Last edited by Jeepwalker; Nov 17, 2022 at 11:24 PM.
If your radiator is aged at all, I would do what lawsoncl did.
And, I would eliminate the heater valve at the same time.
Those bottles are ticking time bombs. Not a quality one out there.
If reliability is the issue, replace all the original hoses, they are over thirty years old.
There is also as I recall a metal tank option, someone makes or made an aluminum tank to replace the plastic one. the one downside is you must open the lid to see the coolant level. I have a VW watercooled Vanagon, it has a simular cooling system to your Renix jeep, with a plastic pressure tank. one day it failed, so I bought an aftermarket aluminum tank made for this purpose. (the aftermarket Vanagon plastic tanks have a quality problem, rarely lasting long) it works fine, and it like the original has a built in level sensor, negating the need for a see through tank to check level of coolant.

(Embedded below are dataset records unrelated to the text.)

O in place of one Ge atom (Ge5Mg36O49, charge -5, atomic moments summing to 0.9 μB), loosely relaxed in r2SCAN:
90
Lattice="8.3862 4.1931 -4.1931 4.1931 -8.3862 -4.1931 -4.1931 -4.1931 -8.3862" pbc="T T T"
O 8.388 -7.561 -15.922
Mg 6.616 -8.375 -14.885
Mg 4.195 -10.479 -14.673
O 6.288 -6.264 -14.654
Mg 1.778 -10.693 -12.57
Ge 4.194 -8.409 -12.606
O 2.311 -8.343 -12.564
O 4.2 -6.458 -12.582
Mg 6.297 -6.323 -12.608
O 8.391 -6.086 -12.561
O 6.48 -4.216 -12.588
O 4.189 -2.211 -12.578
O 6.077 -8.369 -12.538
O 4.19 -8.387 -10.655
O 0.019 -4.221 -10.71
O 8.368 -4.197 -10.68
Mg 5.98 0.003 -10.655
Mg 4.195 -2.135 -10.585
O 2.102 -10.455 -10.463
Mg 2.094 -8.409 -10.518
Mg -0.028 -6.279 -10.467
O 2.095 -6.296 -10.498
Mg 4.195 -6.31 -10.505
O 6.295 -6.302 -10.492
Mg 8.416 -6.273 -10.476
Mg 2.097 -4.195 -10.512
Mg 6.293 -4.19 -10.51
O 2.077 -2.153 -10.505
O 6.302 -2.147 -10.497
Mg 0.001 -10.409 -10.433
O -0.002 -8.358 -10.283
O 4.194 -4.241 -10.32
O 4.188 -0.309 -9.884
Ge 0.001 -8.369 -8.372
O 1.909 -8.393 -8.412
O 0.023 -6.484 -8.39
O 8.37 -6.513 -8.415
Mg 2.098 -6.315 -8.384
Mg 6.293 -6.32 -8.389
Mg -2.184 -6.201 -8.392
O 4.196 -6.125 -8.433
O -1.871 -4.24 -8.427
O 2.272 -4.223 -8.418
Ge 4.194 -4.217 -8.41
O 6.117 -4.228 -8.416
O 10.26 -4.233 -8.434
O 4.193 -2.358 -8.369
Mg 2.149 -2.048 -8.445
Mg 6.24 -2.044 -8.439
O 0.051 -1.908 -8.397
O 8.337 -1.908 -8.401
O 6.498 0.013 -8.356
O 4.193 -4.181 -6.549
O 8.39 -0.026 -6.478
O 4.199 -8.382 -6.403
Mg -0.033 -2.179 -6.363
Mg 8.423 -2.17 -6.373
Mg 4.194 -6.388 -6.32
Mg 0 -6.273 -6.275
O 2.086 -6.3 -6.341
O 6.311 -6.308 -6.346
O 2.113 -2.105 -6.306
Mg 4.195 -2.118 -6.31
O 6.277 -2.109 -6.302
Mg 2.087 -0.021 -6.302
Mg 6.337 0.008 -6.287
Mg 10.451 0.002 -6.302
O 6.28 2.075 -6.313
Mg 2.186 -8.39 -6.202
Mg 2.144 -4.242 -6.236
Mg 6.24 -4.247 -6.244
O 0.049 -4.207 -6.106
O 8.336 -4.203 -6.104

I have another car with custom engine conversion, and it uses an old Corvette aluminum pressure tank. this is needed even though it is a vented system as the radiator is very low, the filler needs to be high point. thus the pressure tank mounted higher than the radiator. (Buick 3.8 V6 in an 914) You may find one of these Corvette tank might be adapted to your needs
Another option if you dont want to replace the radiator, but want to convert to an open system and thus eliminate the pressure tank is to install a spliced into upper hose filler cap. this maybe the least expensive option for conversion to an open system as you keep your radiator.......See link below
(note the above part is an example, not necessarily the one that fits your hose diameter and height need. The cap must be the highest point in the system. they make these with tall necks, short necks, and different hose end diameters.)
The original tank was on my 87 until 2 or 3 years ago. That's 32 years by my simple math. Doesn't sound unreliable to me. The new tanks are nice ...*if* you get one where the molding at the cap and nipples are 'good'. Or even fixable. I took some time and fixed my 2nd new tank at the cap and the nipple, so it would seal up better. Probably spent 1.5 hours on it, LOL ...but it's been good ..so far. But also, if an owner's jeep overheats, has head gasket issues or a damaged engine mount, that's going to put more pressure on a tank and lead to premature damage possibly. But if everything is as it should be, hoses good, it seems to be a livable system.
Even though the external pressure tank takes more parts/hoses I'm guessing there 'could' be a desirable engineering reason beyond space-saving (radiator) why Jeep and other serious off-road vehicles used the external pressure tank (up high). Land Rovers ...Defenders, for example, used them for many years up until they stopped making them (I think the new ones still use a pressure coolant bottle). VW used them in their diesel TDI cars at least until the mid 00's if not beyond. But then again, certain Toyota Land Cruisers and of course most American vehicles (except older classics) didn't. So... idk. But yeah, there's more 'stuff' to conceivably go wrong.
Last edited by Jeepwalker; Nov 18, 2022 at 02:39 PM.
I was going through the replacement bottles so often between 3 Renix Jeeps, I wrote the purchase date on the side with a marker. They never lasted a year.
As for the Mac's tanks, they're great and all. Just more expensive than a new radiator!!
Just curious where were the aftermarket tanks are failing for you?
My first one failed at the lower nipple. My 2nd one is on it's 3rd year. If/when it goes, I'll put a brass nipple in it's place, which 'should' solve that problem.